Similar theories have been advanced as origins for the
stories of Jesus’s virgin birth at the winter solstice, his crucifixion and
resurrection at the spring equinox, and the cult of his mother, Mary. Just down
the road from the supposed House of the Virgin Mary near the town of Selçuk in
Aegean Turkey are the remains of the classical Temple of Artemis, one of the
Seven Wonders of the Ancient World. The Greek goddess Artemis is linked to the
Phrygian female deity Cybele, and the generic Anatolian mother goddess.

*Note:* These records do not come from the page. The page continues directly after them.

* Cr [Im-3m]: r2SCAN+SOC computed E_g 0.00 eV; vs experiment: band gap 0 eV (bcc, a metal, no gap)
* TiWMoCo [Imm2]: PBEsol volume 14.3 A^3/atom
* Li2GeTe3 [Imm2]: r²SCAN volume 30.4 A^3/atom
* ordered Ti3Te0.5S0.5 [Amm2], 1 + 1 superlattice: MS-B86bl (remark: doubtful: it includes the strain energy of another functional's geometry) E_f -0.56 eV/atom
* YCu2Ni2In [P-4m2], 2 + 2 superlattice: vdW-DF-cx (remark: doubtful: it includes the strain energy of another functional's geometry) E_f -0.35 eV/atom
* Sc4BC [Imma], 1 + 1 superlattice: MGGAC DOS near E_F (about ±0.4 eV) 0.709 states/eV per atom
* HfZrCu2SnSiP2 [Pmm2], 1 + 1 superlattice: HSE06 computed E_g 0.00 eV
* HgCu2SbS4 [I-42m]: MS2 (remark: doubtful: the average over energy may be far from the value at the Fermi level itself, and can even change the other way) DOS near E_F (about ±0.4 eV) 0.308 states/eV per atom
* Ru2CuAl3 [Cmmm]: PET-OMat-S (machine-learned potential) bulk modulus K 169 GPa
* Ba2PtCuSb2 [P-6m2]: r²SCAN volume 29.6 A^3/atom
* NiAs-type SnCu [P63/mmc]: PBEsol+SOC (remark: doubtful: it includes the strain energy of another functional's geometry) E_f -0.07 eV/atom
* Zr8Rh2CuAg [Pmmm], 1 + 1 superlattice: mBEEF (remark: doubtful: it includes the strain energy of another functional's geometry) E_f -0.39 eV/atom
* Ce2NiZn3 [Pmm2]: PET-OMat-S (machine-learned potential) Debye temperature from elastic constants 220.5 K
* ordered Hf0.5Ti0.5Cr2 [F-43m], 1 + 1 superlattice: LDA+SOC DOS near E_F (about ±0.4 eV) 0.733 states/eV per atom
* TaNbS4 [P3m1], 2 + 2 superlattice: optB88-vdW (remark: doubtful: it includes the strain energy of another functional's geometry) E_f -1.28 eV/atom
* L10 NiFe [P4/mmm]: PBEsol S-wave velocity of the polycrystalline material 3.423 km/s, Debye temperature from elastic constants 514.7 K; vs experiment: NiFe (alloy, Fm-3m): Debye temperature 419 K (from elastic constants, from low-temperature single-crystal elastic constants)
* Ge2BiAsSe2 [P21/m], 2 + 2 superlattice: rev-vdW-DF2 DOS near E_F (about ±0.4 eV) 0.180 states/eV per atom
* Ta2VFe [P4/mmm]: r²SCAN (remark: doubtful) net magnetization 0.03 μB per atom
* TiMoS2Se2 [P3m1]: PBEsol+DMFT maximum long-time d-shell magnetic moment in the paramagnetic phase 0.056 Bohr magnetons, largest instantaneous d-shell magnetic moment 1.755 Bohr magnetons, mass enhancement m*/m 1.093
* Ca2MgGa7 [P-4m2]: mBEEF DOS near E_F (about ±0.4 eV) 0.244 states/eV per atom
* CdSiAsP [I212121], 1 + 1 superlattice: SevenNet-l3i5+D3(BJ) (machine-learned potential) E_f -0.14 eV/atom
* Sc4SbAsS2 [R-3m], 1 + 1 superlattice: HSE12s volume 20.0 A^3/atom
* BaCaAg4Ge4 [P4/nmm], 2 + 2 superlattice: PBEsol (remark: doubtful: the k-mesh, or the interpolation on it, may be too coarse) DOS near E_F (about ±0.4 eV) 0.332 states/eV per atom
* Ru3P2 [P-3m1]: LDA volume 13.3 A^3/atom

First-principles data

| compound | theory | remark | result |
|---|---|---|---|
| interface of Ba$_{0.5}$Sr$_{0.5}$Zr$_{0.25}$Sn$_{0.75}$O$_{3}$ with KTa$_{0.5}$Nb$_{0.5}$O$_{3}$, (001) orientation, at the in-plane lattice constant of PrScO$_{3}$ | a dielectric-dependent hybrid+SOC | this method failed a lab check: barrier for electrons | conduction band step from Ba$_{0.5}$Sr$_{0.5}$Zr$_{0.25}$Sn$_{0.75}$O$_{3}$ to KTa$_{0.5}$Nb$_{0.5}$O$_{3}$ -1.551 eV |
| film of ThNi$_{2}$(0001) on Mg$_{3}$Sb$_{2}$(10$\bar{1}$1) | r2SCAN+rVV10 | this method failed a lab check: work of separation | ideal work of separation 2.17 J m-2 |
| Fm-3m Pb(100) on P213 RuGe(100) | r2SCAN+rVV10 | - | d$_{min}$ (film–substrate) 2.74 angstrom; dipole potential step across the interface -0.94 eV |
| IrGa/Ge(001) stack | r2SCAN with HSE06 band edges | this method failed its lab check | electron barrier height 0.62 eV; hole barrier height 0.04 eV |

Virginity was one of their characteristics, as was, paradoxically, a quality of universal
motherhood. Associated with Cybele was a young man, Attis,
born to a virgin mother who may or may not have been Cybele. Whatever the case,
week-long festivities in their honour were being conducted well into classical
times, and may have inspired those early church authorities to add sympathetic
embellishments to their own creeds.
Well, who knows? It’s all too long ago for anyone to
be able to demonstrate sure proof of what actually went on. What we can say with
some certainty is that a good deal of what passes for Christian ‘belief’ was
determined by power-hungry gentlemen in days of old with very secular imperial
aspirations, and a fair amount of rather nasty coercion was applied to ensure
that dissidents were silenced or removed to a safe distance. That’s the reason
that 'disestablishment' movements have constantly resurfaced over the centuries.
In the end, the search for truth starts and ends in your own heart. If the new
Pope's ok with that, then I'm ok with him.